Pilot Flying J appealed the decision, contesting many of the conditions in March. Citizens for Responsible Development, the group protesting the project, followed suit. Both recently filed court briefs outlining their arguments.
Representatives for Pilot Flying J say that commissioners cannot require them to hire a security guard, install electrification units at all truck parking stalls and require truckers to use them, or put up landscaping that shields the travel center from the interstate.
The business also contests the requirement that they construct the truck stop with cultured stone, brick or decorative masonry consistent with a “Market Place” prototype the company showed commissioners. Pilot’s attorney Tim Burke argues that the county is requiring them to build something that doesn’t exist yet.

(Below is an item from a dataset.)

Neural-network predictions for materials that may not exist.

A dilute Ti impurity in Pd (P6_3/mmc, hexagonal) was studied in ML-r2SCAN, where its E_sol relative to the pure solute element equals -3.2 eV. Within ML-r2SCAN, a dilute Mn impurity in face-centered cubic Pt is found to have an E_sol relative to the pure solute element of -2.2 eV. Within ML-r2SCAN, a dilute Sn impurity in Zr (P6_3/mmc, hexagonal) is found to have an E_sol relative to the pure solute element of -1.3 eV. A dilute Mn impurity in W (Im-3m, cubic) was studied in ML-r2SCAN, where its E_sol relative to the pure solute element equals 0.6 eV. Within ML-r2SCAN, a dilute Se solute in Ag (Fm-3m) is found to have an E_sol relative to the pure solute element of 0.1 eV. Within ML-r2SCAN, a dilute Sn impurity in Ca (P6_3/mmc, hexagonal) is found to have an E_sol relative to the pure solute element of -1.5 eV.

Commissioners “ignored the actual submitted site plan and signage drawings and elevations before it for four months and three hearings and required within the resolution a building design that Pilot never formally submitted,” Burke wrote.
Tony Collins, the spokesman for CRD, said Pilot used the prototype drawings as a “bait-and-switch” to get people to think it was a going to be an attractive truck stop. He said it didn’t diminish what he and others believe are serious problems with having a truck stop in their neighborhood.
“I think their intent was to make people feel better about something we all know of as a truck stop,” he said. “I think the idea was for people to say, ‘Oh, that doesn’t look so bad.’ And frankly it didn’t look bad, but all the other stuff still comes with it.”
CRD has maintained that commissioners were not allowed to approve the truck stop because fast food restaurants and overnight stays are forbidden in industrial zoning.
The group of neighbors, sometimes numbering more than 100, have also expressed concerns about crime. They say truck stops can be magnets for prostitution and other unlawful activities as well as contribute to noise and air quality issues and declining property values.